Thursday, July 16, 2015

Ant Man



How do you do an origin story without doing an origin story? Marvel promised us no more origin stories, but this sure resembled one - without being the boring story you already know the ending of that so many origin stories are. Sure, it told us the origin of the current generation's Ant Man. It also gave us a yellow jacket and a wasp that are sure to make appearances in the next edition of this story.

The movie starts out on Scott Lang's (Paul Rudd) last day in prison for a burglary; we start out uncertain who exactly the good guy and who the bad guy is. It soon becomes clear in a scene where Hope Van Dyne (Evangeline Lily) and Darren Cross (Corey Stoll) are trying to invent a new shrinking suit using cute baby lambs as test subjects. She comments, "weren't we using mice?" and he asks, "what's the difference?" indicating that he has long since lost any qualities that were moral that he may have had in the beginning of their research.

We get plenty of action, starting from a prison fight and ending in a knock-down-drag-out brawl between Ant Man and Yellow Jacket, who clearly has the superior suit. Ant Man can get small, but he has no weapons other than super-strength, which makes him more relatable, and less like the monster that his daughter (Abby Ryder Fortson) assumes Yellow Jacket is. It also means he has to rely on his wits, not his suit, in my mind making him more enjoyable than Iron Man.

Although it is not a comedy, the movie is laugh-out-loud funny. I can't even begin to count the number of times the entire theater erupted into laughter. My favorite of these was when Hank Pym (Michael Douglas) pulls out his keychain tank and tells his daughter, "it's not a keychain," before riding a tank through the wall of the building.
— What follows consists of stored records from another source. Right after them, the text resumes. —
## GeBiSbTe4, free-standing 2D crystal
DFT (r2SCAN) results
remark: doubtful
valence band maximum below the vacuum level: 5.3 eV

First-principles data

substitutional N at the O site in a-InGaZnO with In:Ga:Zn = 4:2:3, O site with Ga–O = 1.80 Å, Zn–O = 1.89 Å and In–O = 2.14 Å before defect formation by HSE (remark: a learned potential made the glass; not checked against measurements, and a related check on crystals missed; one site in one model) -> ΔE for filling V_O with ½N2 (q = 0 → -1, EF = E_CBM, negative if favorable) 0.37 eV, ΔE for filling V_O with ½N2 (q = +2 → -1, EF = E_CBM, negative if favorable) 0.25 eV
gaseous NbBr3, name: niobium tribromide by B2GP-PLYP-D3(BJ)//ωB97X-D3(BJ) (remark: the singlet is spin-contaminated, so the true gap is probably about twice this) -> ΔE(triplet → singlet) excluding zero-point energy 0.22 eV
the gas-phase dissociative electron attachment e⁻ + MoCl5(SH) → MoCl5 + SH⁻ by ωB97M-V//ωB97X-D3(BJ) (remark: not checked against measurements; far from the other functionals) -> thermochemical threshold at 0 K -1.82 eV
H-terminated Ge(100)-(2×1) with one H per dimer atom, reaction Ge-H* + SiH3(NiPr2) → Ge-SiH3* + HNiPr2 (ligand exchange on a hydrogen-ended surface), surface cell area 1.28 nm² by r2SCAN+rVV10 (remark: not checked against measurements) -> E_ads before reaction (negative = bound) -0.46 eV, reaction energy from separated reactants to separated products -0.15 eV, reaction energy ΔE, separated reactants → adsorbed products (before desorption) -0.40 eV, desorption energy of the gaseous product 0.25 eV
the reaction CCO* → C2* + O* on Cu(111) by rev-vdW-DF2 (remark: this method missed its lab check) -> activation energy (Ea) relative to the adsorbed reactant state 3.09 eV
formation of Si(OH)2(CH3)(NH2) and SiH3(OH) from Si(OH)2(CH3)(OSiH3) and NH3 in aqueous solution, in pure water, 1 M undissociated molecules, continuum solvation only by LC-ωPBE-D3(BJ)/SMD//B3LYP-D4 (remark: checked against only a few measurements) -> ΔrG(25 °C) 52.8 kJ mol⁻¹
bare GaN(000-1)-2×2 surface with Ga adatoms, reaction NH3(g) → NH2* + H* (dissociative adsorption; NH2 goes to the Ga adatom and H to the N rest atom) at an adatom and the nearest rest atom (bare Ga and bare N), surface cell area 1.05 nm² by r2SCAN+rVV10 (remark: not checked against measurements) -> E_ads before reaction (negative = bound) -1.48 eV, energy of the product relative to the separated reactants -2.85 eV
bare (0001) face of ruthenium, trichloro(cyclopentadienyl)hafnium adsorbed on a full inhibitor layer of aniline (bound by aniline → C6H6N* + ½ H2; 1.9 per nm²), less one molecule per cell,, 1.57 nm² surface unit cell by transition-state theory on r2SCAN+rVV10 (remark: not checked against measurements; with estimated vibrations) -> Arrhenius activation energy Ea,des for desorption of the intact molecule, T = 250 °C 2.63 eV, log10(A_des / s⁻¹) for molecular desorption at 250 °C 19.1, log10 of the rate constant for non-dissociative desorption in s⁻¹ at 150 °C -12.2, log10 of the rate constant for non-dissociative desorption in s⁻¹ at 250 °C -6.2, log10 of the rate constant for non-dissociative desorption in s⁻¹ at 350 °C -2.2
a regular Si-N bond near the interface of nitrided SiO2 on the polar faces of 4H-SiC, 0.3 Å into the amorphous SiO2 from interface 1, the Si face, (0001), of 4H-SiC against nitrided SiO2, total charge 0, reaction: Si-N + H2 → Si-H + H-N by r2SCAN+rVV10 + transition-state theory with a kT/h prefactor (remark: one path at one site in one model; more than one step, with one saddle converged; not checked against measurements) -> common logarithm of the forward rate coefficient in s⁻¹, with zero-point correction, at 125 °C -12.4, common logarithm of the forward rate coefficient in s⁻¹, with zero-point correction, at 400 °C -1.8, log10 of the ZPE-corrected reverse rate constant in s⁻¹ at 125 °C -0.9, log10 of the ZPE-corrected reverse rate constant in s⁻¹ at 400 °C 5.0
Pt adatom on free-standing monolayer h-BN by rev-vdW-DF2 (remark: not checked against measurements) -> binding energy of the free neutral atom to the sheet (positive if bound) 1.81 eV
AlClI2* → AlClI* + I* on the Al-terminated θ-CuAl2(001) surface by r2SCAN+rVV10//rev-vdW-DF2 (remark: the same calculation in rev-vdW-DF2 missed its lab check) -> activation energy (Ea) relative to the adsorbed reactant state 0.22 eV, ETS relative to the gas-phase reactant -1.85 eV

The movie plays with our notions of good and evil. In the end, criminal Scott Lang is clearly the good guy, but what about Hank Pym? He was determined to keep the suit out of the hands of the highest bidder, in this case Hydra. This is certainly a good cause. But at the same time, when his wife died, he sent his daughter off to boarding school, and he abandoned his protege, both major failings as a person. In addition, he picked a thief and escaped convict to wear his suit, essentially picking someone society and he felt was expendable. If the mission went south, he wouldn't care about the person who he killed.

Also I was so excited for the second stinger, I think I literally squeed. Stay through the whole credits. It's worth it.

This movie is a contender for my favorite movie of the year. I give it an A+.